We recently challenged our own attitude toward worship by comparing it to the attitude of those in Lystra who worshipped Paul and Barnabas as if they were Hermes and Zeus. The story of their devotion to false gods is a wake-up call for us. Are we so devoted to the true and living God?
In the worship assemblies of the South Yukon Church we practice the same things weekly. We practice these things because we are convicted that they are what we should be doing to worship God as he wants to be worshipped. Some of you are new additions to the body of believers here and to the church of Christ. Here is what you will see each Sunday here when we gather to worship.
We sing. We sing a cappella. Musically, that means purely vocal. Literally, that means in the style of the church. We sing without instruments because that is the only kind of music mentioned in the New Testament associated with spiritual singing (Eph. 5:19; Col. 3:16), and it is the kind of music that the early church closest to the time of the apostolic teaching employed. It is likely that instruments were not used because of the highly spiritual nature of New Testament Worship.

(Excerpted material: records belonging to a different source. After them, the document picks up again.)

Calculated properties

Task: estimate the SevenNet-l3i5 (machine-learned potential) result for TiGa2Al in I-4m2.
Answer: polycrystalline shear modulus in the Voigt-Reuss-Hill approximation 36.38 GPa, E_Hill 98.26 GPa, C11 153.4 GPa, C12 117.3 GPa, C13 72.25 GPa and C33 160.3 GPa

Q: What does DFT-PBEsol give for MgGa2SnN4 in Pmm2?
A: The polycrystalline shear modulus in the Voigt-Reuss-Hill approximation is 75.29 GPa, the E_Hill is 193.6 GPa, the Poisson's ratio (Hill) is 0.285, the polycrystalline longitudinal sound velocity is 6.719 km/s and the v_t (polycrystal) is 3.682 km/s.

Task: estimate the PET-OMat-S (machine-learned potential) result for In3Ga2Sb3Te3 in Pmm2.
Answer: polycrystalline shear modulus in the Voigt-Reuss-Hill approximation 13.36 GPa, E_Hill 33.59 GPa, highest zone-center phonon frequency of the computed cell 201.5 cm-1, ΔE_mix vs. Pmm2 Ga5Sb3Te3 and Pmm2 In5Sb3Te3 3.054 meV/atom, Poisson's ratio (Hill) 0.257 and polycrystalline longitudinal sound velocity 2.798 km/s

Task: estimate the DFT-PBEsol result for AlAuCu6 in #187.
Answer: polycrystalline shear modulus in the Voigt-Reuss-Hill approximation 49.19 GPa, E_Hill 133.9 GPa, C11 234.4 GPa, C12 142.5 GPa, C13 105.3 GPa and C33 274.0 GPa

Task: estimate the PET-OMat-S (machine-learned potential) result for Zr5HfN2 in #5.
Answer: polycrystalline shear modulus in the Voigt-Reuss-Hill approximation 67.46 GPa, E_Hill 173.9 GPa, highest zone-center phonon frequency of the computed cell 503.4 cm-1, ΔE_mix vs. P6322 Hf3N and P6322 Zr3N -1.007 meV/atom, Poisson's ratio (Hill) 0.289 and polycrystalline longitudinal sound velocity 5.471 km/s

Task: estimate the MACE-MPA-0 (machine-learned potential) result for LaK2RbCl6 in #146.
Answer: polycrystalline shear modulus in the Voigt-Reuss-Hill approximation 4.05 GPa, E_Hill 10.91 GPa, C11 20.80 GPa, C12 12.83 GPa, C13 9.08 GPa and C33 11.99 GPa

Task: estimate the DFT-PBEsol result for LiNaSe in #129.
Answer: polycrystalline shear modulus in the Voigt-Reuss-Hill approximation 20.57 GPa, E_Hill 50.74 GPa, C11 66.66 GPa, C12 7.21 GPa and C13 20.49 GPa

Task: estimate the PET-MAD-S 1.6 (machine-learned potential) result for Al2ZnAgLa in #44.
Answer: polycrystalline shear modulus in the Voigt-Reuss-Hill approximation 36.63 GPa, E_Hill 94.99 GPa, Poisson's ratio (Hill) 0.297, polycrystalline longitudinal sound velocity 4.605 km/s, v_t (polycrystal) 2.476 km/s and elastic Debye temperature θ_D 301.4 K

Q: What does rVV10 give for HgSrAsI in #166?
A: The polycrystalline shear modulus in the Voigt-Reuss-Hill approximation is 10.62 GPa, the E_Hill is 28.06 GPa, the C11 is 54.59 GPa, the C12 is 22.33 GPa, the C13 is 14.36 GPa and the C33 is 33.15 GPa.

Task: estimate the PET-OMAD-S (machine-learned potential) result for Ti2NbCN2 in Imm2.
Answer: polycrystalline shear modulus in the Voigt-Reuss-Hill approximation 162.5 GPa, E_Hill 403.1 GPa, Poisson's ratio (Hill) 0.240, polycrystalline longitudinal sound velocity 8.638 km/s, v_t (polycrystal) 5.050 km/s and elastic Debye temperature θ_D 775.7 K

Q: What does DFT-PBEsol give for TlRb2NO4 in #44?
A: The polycrystalline shear modulus in the Voigt-Reuss-Hill approximation is 15.14 GPa, the E_Hill is 39.15 GPa, the Poisson's ratio (Hill) is 0.293, the polycrystalline longitudinal sound velocity is 3.083 km/s and the v_t (polycrystal) is 1.669 km/s.

Task: estimate the PET-OMat-S (machine-learned potential) result for CuPd7 in #225.
Answer: polycrystalline shear modulus in the Voigt-Reuss-Hill approximation 38.59 GPa, E_Hill 106.6 GPa, C11 174.1 GPa, C12 137.4 GPa, C44 63.21 GPa and Poisson's ratio (Hill) 0.381

Q: What does GFN1-xTB (tight binding) give for Ga4BP5 in I-4m2?
A: The polycrystalline shear modulus in the Voigt-Reuss-Hill approximation is 42.41 GPa, the E_Hill is 108.3 GPa, the C11 is 142.1 GPa, the C12 is 38.24 GPa, the C13 is 59.13 GPa and the C33 is 132.0 GPa.

Task: estimate the PET-OMAD-S (machine-learned potential) result for Sr3BiO in Pm-3m.
Answer: polycrystalline shear modulus in the Voigt-Reuss-Hill approximation 21.17 GPa, E_Hill 53.57 GPa, C11 57.32 GPa, C12 28.38 GPa, C44 27.32 GPa and Poisson's ratio (Hill) 0.265

Task: estimate the PET-MAD-S 1.6 (machine-learned potential) result for Zn3HgCd3Te7 in #160.
Answer: polycrystalline shear modulus in the Voigt-Reuss-Hill approximation 16.79 GPa, E_Hill 44.38 GPa, C11 66.34 GPa, C12 28.75 GPa, C13 26.29 GPa and C33 77.84 GPa

Q: What does PET-OMAD-S (machine-learned potential) give for zirconium monosilicide (ZrSi) in #225?
A: The polycrystalline shear modulus in the Voigt-Reuss-Hill approximation is 41.15 GPa, the E_Hill is 110.5 GPa, the C11 is 300.3 GPa, the C12 is 26.17 GPa, the C44 is 12.66 GPa and the Poisson's ratio (Hill) is 0.343.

We pray. Privately and in community, God’s people pray. As we come together, our common adoration, confession, thanksgiving, and supplications go before God’s throne. We communicate what is in our hearts for God in this way.
We read and focus on God’s Word. The Bible is the communication of God’s heart toward us. Part of sacred scripture is read a couple of times in our assemblies. Comment is made on the word. While the comments are not the Word, they are considered that seriously before they are delivered because the speaker has been instructed: If anyone speaks, he should do it as one speaking the very words of God” (1 Peter 4:11)
We give in proportion to our blessing through the week. God’s people have always brought their first fruit to God. Accordingly, following the example of the Corinthian Church (1 Cor 16:2), we give so that when the time comes to meet a need the funds are collected and ready.
We also eat the Lord’s Supper. We commune with the Lord weekly because that was the practice of the early church in response to apostolic teaching. We will also only eat the Lord’s Supper on Sunday – no other day. The significance of Sunday is that Jesus was resurrected on Sunday – we eat the Lord’s Supper on the Lord’s Day.
These are not activities unattached to hearts and lives. We sing with all of our hearts to God and with the goal of teaching and building up each other. In fact, everything we do together has the goals of glorifying God in our devotion to him and mutual strengthening. We pray because prayer brings closeness to God and prayer in community brings us close to each other as we join with others in their rejoicing and sorrow. We give generously, feeling good about giving to God and others. We read and focus on the Word because we love the Word and want the worship experience to bring a change for good to our lives. We eat together, remembering our oneness, remembering the sacrifice given for us, and declaring our belief that Jesus will return to take us home.
And all of this is done in the clothing of love, because it is by our love that the world will know that we are his disciples (Col 3:14; John 13:35). That's Life at Work!